US Methodist Church blacklists five companies active in Western Sahara

In December 2015, the US United Methodist Church announced it had divested from 39 companies. Five of those are involved in occupied Western Sahara.
Published: 03.02 - 2016 13:07Printer version    
The blacklisting operation was carried out by General Board of Pension and Health Benefits (GBOPHB) of the United Methodist Church in the United States; the administrative agency that supervises and manages the Church's retirement and investment funds.

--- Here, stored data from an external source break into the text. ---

compound & space group & system & functional & remark & surface energy [J/m²] \\
\hline
orthorhombic Ta$_2$Ni$_5$(010) & Ibam, No. 72 & film thickness 10.9 Å & DFT (PBEsol) & - & 2.7 \\
rhombohedral FrKI$_2$(10$\bar{1}$0) & R$\bar{3}$m, No. 166 & film thickness 9.0 Å & PET-MAD-S 1.6 (machine-learned potential) & - & 0.2 \\
monoclinic Li$_3$SbNi$_2$O$_6$(010) & C2/m, No. 12 & film thickness 8.9 Å & DFT (PBEsol) & - & 1.2 \\
monoclinic Ga$_3$Al$_2$As$_3$Sb$_2$(010) & Cm, No. 8 & film thickness 6.2 Å & HSE06 hybrid DFT & - & 0.7 \\
trigonal Sc$_2$C(10$\bar{1}$0) & P$\bar{3}$m1, No. 164 & film thickness 8.5 Å & DFT (PBEsol) & doubtful: the cells may differ in a second way, such as a distortion that only some of them made, so their differences needn't come from the stated change & 1.7 \\
trigonal Pt$_3$Pd$_2$Cu(10$\bar{1}$0) & P$\bar{3}$m1, No. 164 & film thickness 9.4 Å & r2SCAN meta-GGA & - & 1.9 \\
orthorhombic Co$_3$Ni(100) & Pmmn, No. 59 & film thickness 11.9 Å & DFT (PBEsol) & - & 2.5 \\
tetragonal K$_2$UO$_4$(001) & I4/mmm, No. 139 & film thickness 13.2 Å & PBEsol+SOC & doubtful: it includes the strain energy of another functional's geometry & 0.2 \\
cubic Pt$_3$O$_4$(111) & Pm$\bar{3}$n, No. 223 & film thickness 6.4 Å & DFT (PBEsol) & - & 1.6 \\
orthorhombic LiCaBi(100) & Pnma, No. 62 & film thickness 7.7 Å & HSE06 hybrid DFT & - & 0.8 \\
CaPdAgSi2 & I-4m2 & (100) surface, 4.2 Å film & r2SCAN+D3(BJ) & - & 1.3 \\
orthorhombic La$_3$Pt$_3$P$_2$(110) & Cmcm, No. 63 & film thickness 7.8 Å & HSE06 hybrid DFT & doubtful: it includes the strain energy of another functional's geometry & 1.3 \\
tetragonal ZrAg$_4$(110) & I4/m, No. 87 & film thickness 13.9 Å & DFT (PBEsol) & - & 1.4 \\
MgCu3Zn2 & P63/mmc & (10-10) surface, 10.8 Å film & r2SCAN meta-GGA & - & 1.6 \\
tetragonal Mg$_2$CdN$_2$(110) & I4/mmm, No. 139 & film thickness 6.6 Å & vdW-DF3-opt1 & doubtful: it includes the strain energy of another functional's geometry & 0.7 \\
monoclinic NaRuBi$_2$O$_6$(001) & P2$_1$/c, No. 14 & film thickness 4.0 Å & SevenNet-l3i5 (machine-learned potential) & not the ground state & 0.6 \\
orthorhombic Ba$_2$AuCu(010) & Amm2, No. 38 & film thickness 9.1 Å & PET-OMat-S (machine-learned potential) & - & 0.4 \\
trigonal InB$_2$P$_2$As(11$\bar{2}$0) & P3m1, No. 156 & film thickness 5.2 Å & SCAN+rVV10 & doubtful: it includes the strain energy of another functional's geometry & 0.7 \\
tetragonal Hf$_4$NbN$_4$(001) & I4/m, No. 87 & film thickness 6.8 Å & MACE-MPA-0 (machine-learned potential) & - & 1.6 \\
MgPb2SSe2 & Imm2 & (010) surface, 5.9 Å film & PET-OMat-S (machine-learned potential) & - & 0.1 \\
monoclinic Pd$_2$Au$_8$Ag(110) & C2/m, No. 12 & film thickness 7.8 Å & DFT (PBEsol) & - & 1.4 \\
orthorhombic U$_2$CrN$_3$(010) & Immm, No. 71 & film thickness 7.4 Å & MACE-MPA-0 (machine-learned potential) & - & 2.0 \\
orthorhombic Hf$_2$ZrTiN$_2$(010) & Amm2, No. 38 & film thickness 7.5 Å & r2SCAN meta-GGA & - & 2.4 \\
orthorhombic Pb$_2$CdS$_3$(001) & Cmcm, No. 63 & film thickness 5.8 Å & DFT (PBEsol) & - & 0.2 \\
YCuO3 & Pbcm & (010) surface, 18.2 Å film & DFT (PBEsol) & - & 1.1 \\
hexagonal Ca$_3$PdGa$_3$Ge$_2$(10$\bar{1}$0) & P$\bar{6}$2m, No. 189 & film thickness 6.0 Å & r2SCAN meta-GGA & - & 1.1 \\
hexagonal TiGe$_2$(11$\bar{2}$0) & P6$_2$22, No. 180 & film thickness 10.6 Å & r2SCAN meta-GGA & - & 1.5 \\
InAl4As4Sb & R3m & (11-20) surface, 6.2 Å film & HSE06 hybrid DFT & - & 0.7 \\
trigonal LaLuO$_3$(11$\bar{2}$0) & P3m1, No. 156 & film thickness 5.6 Å & AM05 & doubtful: it includes the strain energy of another functional's geometry & 1.3 \\
tetragonal Al$_2$PAs(110) & I$\bar{4}$2d, No. 122 & film thickness 9.8 Å & r2SCAN meta-GGA & - & 0.9 \\
cubic V$_4$CuTe$_8$(001) & F$\bar{4}$3m, No. 216 & film thickness 16.1 Å & r2SCAN meta-GGA & - & 0.4 \\
MgRhCuSn & F-43m & (110) surface, 8.9 Å film & vdW-DF-cx & doubtful: it includes the strain energy of another functional's geometry & 1.3 \\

Included are Canadian firms PotashCorp and Agrium, and Australia's Incitec Pivot Ltd; three companies that have a long-standing track-record on importing phosphate rock from Western Sahara. In addition, OCP SA, Morocco's state-owned phosphate company appears on the exclusion list. Swiss multinational Glencore Plc, involved in the highly controversial oil exploration in Western Sahara, has also been removed from the General Board's portfolios.

The five firms are delisted as part of a larger exclusion operation, comprising of 39 companies. The full list can be viewed here.

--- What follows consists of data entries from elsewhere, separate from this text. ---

formula, theory, "r_void,max (void center to nearest nucleus) [Å]"
Σ65 (810)[001] symmetric tilt grain boundary in fcc Al, r²SCAN, 2.46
First-principles data

crystal; space group; case; method; remark; ionization energy [eV]
(10-14)-oriented rhombohedral YAlO3 surface; R-3c; -; DFT-r2SCAN; -; 6.74
Na4HgTe2; P4/mmm; (101) surface; DFT-r2SCAN; -; 3.79
(101)-oriented scheelite-type PbMoO4 surface; -; -; DFT-r2SCAN; -; 6.19
Ni(NO3)2·2H2O; P21/c; (100) surface; r2SCAN+U+rVV10; -; 7.47
(010)-oriented monoclinic ScGa3N4 surface; Cm; -; DFT-r2SCAN; -; 5.08
(001)-oriented monoclinic Ac2MgHfTe6 surface; P21/c; -; r2SCAN+rVV10; -; 5.29
(100)-oriented monoclinic RuTeS surface; P21/c; -; r2SCAN+rVV10; -; 4.70
(111)-oriented orthorhombic PrAlO3 surface; Pbcm; -; DFT-r2SCAN; 4f levels left out; 6.16
(10-10)-oriented trigonal NiAl2GeO6 surface; P-3m1; -; r2SCAN+U; -; 5.05
(20-1)-oriented monoclinic Sb2AsSe2 surface; C2/m; -; r2SCAN+D4; -; 4.42
(100)-oriented spinel ZnGa2O4 surface; Fd-3m; -; DFT-r2SCAN; -; 6.35
(11-20)-oriented hexagonal Be2AlCN surface; P63cm; -; DFT-r2SCAN; -; 4.56
(010)-oriented orthorhombic Sc2HfSiO4(AsO4)2 surface; Imma; -; DFT-r2SCAN; -; 7.46
(100)-oriented pyrite FeS2 surface; Pa-3; non-spin-polarized; DFT-r2SCAN; -; 5.22
BaSc2Te4; Pnma; (100) surface; DFT-r2SCAN; -; 4.22
(211)-oriented pyrochlore Hg2Ta2O7 surface; -; -; DFT-r2SCAN; -; 7.51
Ba2MgO3; Immm; (110) surface; DFT-r2SCAN; -; 3.46
(001)-oriented monoclinic Cs2W3O8F4 surface; C2; -; DFT-r2SCAN; -; 6.66
Nb3Te2I4; C2/m; (100) surface; r2SCAN+D4; -; 4.67
(101)-oriented trirutile Al2TeO6 surface; -; -; DFT-r2SCAN; -; 7.43
(10-10)-oriented hexagonal Na6WN4 surface; P63mc; -; DFT-r2SCAN; -; 2.16
(001)-oriented orthorhombic Sr3AlSb3 surface; Cmce; -; r2SCAN+rVV10; -; 3.73
(101)-oriented tetragonal KHf2N3 surface; I4/mmm; -; DFT-PBEsol; -; 3.16
AgIr(SO4)2; C2/m; (001) surface; DFT-r2SCAN; -; 4.75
PET-OMat-S (machine-learned potential) gives BeSSe4Zn4 (R3m) a volume of 22 Å^3/atom.
r2SCAN gives Al3AsBi3In (R3m) a heat of formation of -0.1 eV atom⁻¹.
HISS predicts that Ru2VZn (Fm-3m) (at 10 GPa) has a volume of 13 Å^3/atom.
SCAN+rVV10 gives Mg4SO3 (Amm2) a volume of 14 Å^3/atom.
Formula, Space group, Theory, Lowest zone-centre optic mode frequency (negative when imaginary) [cm⁻¹]
Zr2N, R-3m, DFT (r2SCAN), 158.4
Nb3Ir5, Amm2, DFT-PBEsol, 105.6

GBOPHB's human rights guidelines specifically list Western Sahara in the category "high-risk countries and areas that demonstrate a prolonged and systematic pattern of human rights abuses".

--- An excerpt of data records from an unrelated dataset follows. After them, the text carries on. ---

formula; system; method; remark; result
AlH(CH₃)₂ + HI → AlH(CH₃)I + CH₄ (gas-phase protonolysis); -; ωB97M-V//ωB97X-D3(BJ); -; "reaction enthalpy at 298 K -154.2 kJ/mol; Gibbs energy of reaction at 100 °C and 1 bar -151.1 kJ/mol; Gibbs energy of reaction at 200 °C and 1 bar -150.4 kJ/mol; Gibbs energy of reaction at 300 °C and 1 bar -149.5 kJ/mol; Gibbs energy of reaction at 400 °C and 1 bar -148.4 kJ/mol"
gas-phase reaction BiCl3 + HF → BiFCl2 + HCl; -; CCSD(T)//PBE0-D3(BJ); not checked against measurements; reaction enthalpy at 298 K 33.5 kJ/mol
gas-phase reaction AlH3 → AlH + H2; -; rev-vdW-DF2//PBE0-D3(BJ); the same calculation in ωB97M-V missed its lab check; reaction enthalpy at 298 K 112.1 kJ/mol
the gas-phase reaction MoO2Br2 + C6H5OH → MoO2(OC6H5)Br + HBr; "second reactant: a molecular model of a phenolic hydroxyl; surface modeled: an oxidised carbon mask, or a resist"; ωB97M-V//ωB97X-D3(BJ); not checked against measurements; "reaction enthalpy at 298 K 14.6 kJ/mol; Gibbs energy of reaction at 100 °C and 1 bar 22.2 kJ/mol; Gibbs energy of reaction at 200 °C and 1 bar 25.0 kJ/mol; Gibbs energy of reaction at 300 °C and 1 bar 27.8 kJ/mol; Gibbs energy of reaction at 400 °C and 1 bar 30.7 kJ/mol"
the gas-phase reaction CH3N(CH3)CH2CHNCH3 → HN(CH3)2 + CH3NCCH2; -; rev-vdW-DF2//PBE0-D3(BJ); not checked against measurements; reaction enthalpy at 298 K 86.1 kJ/mol
gas-phase reaction ZnMe(OEt) → ZnHMe + MeCHO; -; r2SCAN-D4//PBE0-D3(BJ); not checked against measurements; reaction enthalpy at 298 K 107.1 kJ/mol
gas-phase protolysis Rh(EtCp)(CO)2 + HI → RhI(CO)2 + EtCpH; EtCpH: 1-ethylcyclopentadiene; ωB97M-V//ωB97X-D3(BJ); this method missed its lab check on transition metals' reaction enthalpies; "reaction enthalpy at 298 K 71.9 kJ/mol; Gibbs energy of reaction at 100 °C and 1 bar 55.4 kJ/mol; Gibbs energy of reaction at 200 °C and 1 bar 51.0 kJ/mol; Gibbs energy of reaction at 300 °C and 1 bar 46.7 kJ/mol; Gibbs energy of reaction at 400 °C and 1 bar 42.6 kJ/mol"
gas-phase reaction NiI2 → NiI + I; -; PBE0-D3(BJ); "not checked against measurements; spin-orbit coupling is treated only roughly"; "reaction enthalpy at 298 K 240.3 kJ/mol; reaction entropy at 298 K and 1 bar 123 J/(mol K)"
gas-phase reaction AlCl2(NHiPr) → AlHCl2 + HN=CMe2; -; r2SCAN-D4//PBE0-D3(BJ); not checked against measurements; reaction enthalpy at 298 K 172.9 kJ/mol
gas-phase reaction Al(N(CH3)2)(CH3)2 → Al(CH3N)(CH3)2 + CH3; -; rev-vdW-DF2//PBE0-D3(BJ); not checked against measurements; reaction enthalpy at 298 K 355.8 kJ/mol
gas-phase reaction Co(MeCp)(chd) + H2 → CoH(chd) + MeCpH; chd: 1,3-cyclohexadiene; ωB97M-V//PBE0-D3(BJ); "not checked against measurements; unsure, as CCSD(T) disagrees"; "reaction enthalpy at 298 K 184.7 kJ/mol; Gibbs energy of reaction at 298 K and 1 bar 156 kJ/mol; Gibbs energy of reaction at 500 K and 1 bar 136 kJ/mol; Gibbs energy of reaction at 700 K and 1 bar 118 kJ/mol"
gas-phase reaction Al(CH3CH(CH2)CH3)2Br → Al(CH3CH(CH2)CH3)(CH3CHCH2)Br + CH3; -; r2SCAN-D4//PBE0-D3(BJ); not checked against measurements; reaction enthalpy at 298 K 284.6 kJ/mol
gas-phase reaction In(Me-amd)3 + H2O → In(OH)(Me-amd)2 + HMe-amd; Me-amd: N,N'-dimethylacetamidinato; r2SCAN-D4//PBE0-D3(BJ); not checked against measurements; reaction enthalpy at 298 K 34.9 kJ/mol
gas-phase reaction CH2C(OH)CHCO → CH2CCCO + H2O; -; ωB97M(2)//PBE0-D3(BJ); not checked against measurements; reaction enthalpy at 298 K 144.5 kJ/mol
the gas-phase oxygen transfer WOCl4 + CO → WCl4 + CO2; -; r2SCAN-D4//ωB97X-D3(BJ); "the same calculation in ωB97M-V missed its lab check on transition metals' reaction enthalpies; strong spin-orbit coupling is left out"; reaction enthalpy at 298 K 29.7 kJ/mol
gas-phase reaction Ru(cymene)(chd) → Ru(cymene) + chd; chd: 1,3-cyclohexadiene, cymene: p-cymene; rev-vdW-DF2//PBE0-D3(BJ); not checked against measurements; reaction enthalpy at 298 K 379.6 kJ/mol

With r2SCAN+rVV10, we obtain for the 121Sb Mössbauer spectrum of AlSb2Sr6 in P-62m an isomer shift against InSb (Sb) of 1.28 mm/s, a quadrupole coupling (Sb) of -2.23 mm/s, a field gradient Vzz (Sb) of 5.08 ×10²¹ V/m² and a field gradient's asymmetry (Sb) of 0.00.

With r²SCAN, we obtain for Nd3EuO4Cl4 in Pmm2 a site moments without the 4f moments of Nd (Eu) of 5.98 μB.

With r²SCAN, we obtain for AlNi2Sc2 in Immm a reflectance (450 nm) of 49 %, a reflectance (550 nm) of 47 %, a reflectance (633 nm) of 51 % and a reflectance (650 nm) of 52 %.

With r2SCAN+U shifted to the HSE06 gap, we obtain for ClFeLiO4W in P21/m a refractive index at long wavelengths of 1.88, an electronic permittivity of 3.54, a refractive index at 589 nm of 1.93, a birefringence at long wavelengths of 0.042, a birefringence at 589 nm of 0.051 and a Abbe number of 27.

DFT results

formula, symmetry, system, functional, remark, result
(010) CrCo5 surface, Cm, 3.7 Å thin film, vdW-DF2, doubtful, density of states within about 0.2 eV of the Fermi level 1.404 states/eV per atom; spin polarisation near the Fermi level -52.08 %; largest spin moment on one atom 1.634 μB
MgZn2Al3Sb3Te3, Cm, -, PET-OMat-S+D3(BJ) (machine-learned potential), -, shear modulus (Hill average) 23.29 GPa; Young's modulus (Hill average) 60.24 GPa; highest zone-centre vibration of the computed cell 315.7 cm⁻¹; energy of mixing from ZnAlSbTe and MgAlSbTe in the R3m structure 1.195 meV/atom; Poisson's ratio (Hill average) 0.293; longitudinal speed of sound in a polycrystal 4.146 km/s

Simulation summary

formula & symmetry & case & theory & remark & result & experiment \\
\hline
Sn4AsIBr4 & Cm & - & PBEsol & - & calculated band gap 0.23 eV & - \\
NaBaAgPbSe$_{4}$ & I$\bar{4}$ & - & LDA (VWN) & - & calculated band gap 0.24 eV & - \\
Ca$_{4}$Al$_{3}$GaO$_{10}$ & C2/m & - & HSE06 & - & mean distance from Al to its 4 nearest neighbours 1.815 Å; mean distance from Ga to its 4 nearest neighbours 1.952 Å & - \\
CuAgMnSbS$_{4}$ & I$\bar{4}$ & - & rMS-RPBEl & - & density of states within about 0.4 eV of the Fermi level 0.307 states/eV per atom; spin polarisation near the Fermi level 35.37 %; largest spin moment on one atom 4.176 μB & - \\
Sc$_{2}$Se$_{3}$ & P$\bar{3}$m1 & - & rev-vdW-DF2 & - & hole mass (harmonic mean over directions) 0.662 m_e; shear modulus (Hill average) 14.72 GPa; Young's modulus (Hill average) 38.62 GPa; elastic constant C11 98.93 GPa; elastic constant C12 25.40 GPa & - \\
GaAlN$_{2}$ & Cm & +0.75% uniaxial strain parallel to [100] & DD-r²SCANH & - & calculated smallest direct gap 4.988 eV & - \\
NaMg4Sb3 & R-3m & - & AK13 & - & hole mass (harmonic mean over directions) 0.480 m_e & - \\
BiSbTe$_{3}$ & P2/m & pressure: 0.5 GPa & r²SCAN+D3(BJ) & without LO-TO splitting & highest zone-center phonon frequency 163 cm⁻¹ & BiSbTe3 (alloy, R-3m) at ambient pressure: highest zone-centre phonon 155.5 cm⁻¹ (Raman) \\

The exclusion list does not contain a specific reason for the exclusion of each of the 39 companies. However, the fact that three known purchasers of Western Sahara phosphate and the Moroccan company responsible for selling off the commodity are blacklisted at the same time, leads WSRW to conclude that this is based on these firms' involvement in Western Sahara. We presume that the same grounds apply at least in part to the exclusion of Glencore, known for its controversial operations elsewhere in the world.



Morocco occupies the major part of its neighbouring country, Western Sahara. Entering into business deals with Moroccan companies or authorities in the occupied territories gives an impression of political legitimacy to the occupation. It also gives job opportunities to Moroccan settlers and income to the Moroccan government. Western Sahara Resource Watch demands foreign companies leave Western Sahara until a solution to the conflict is found.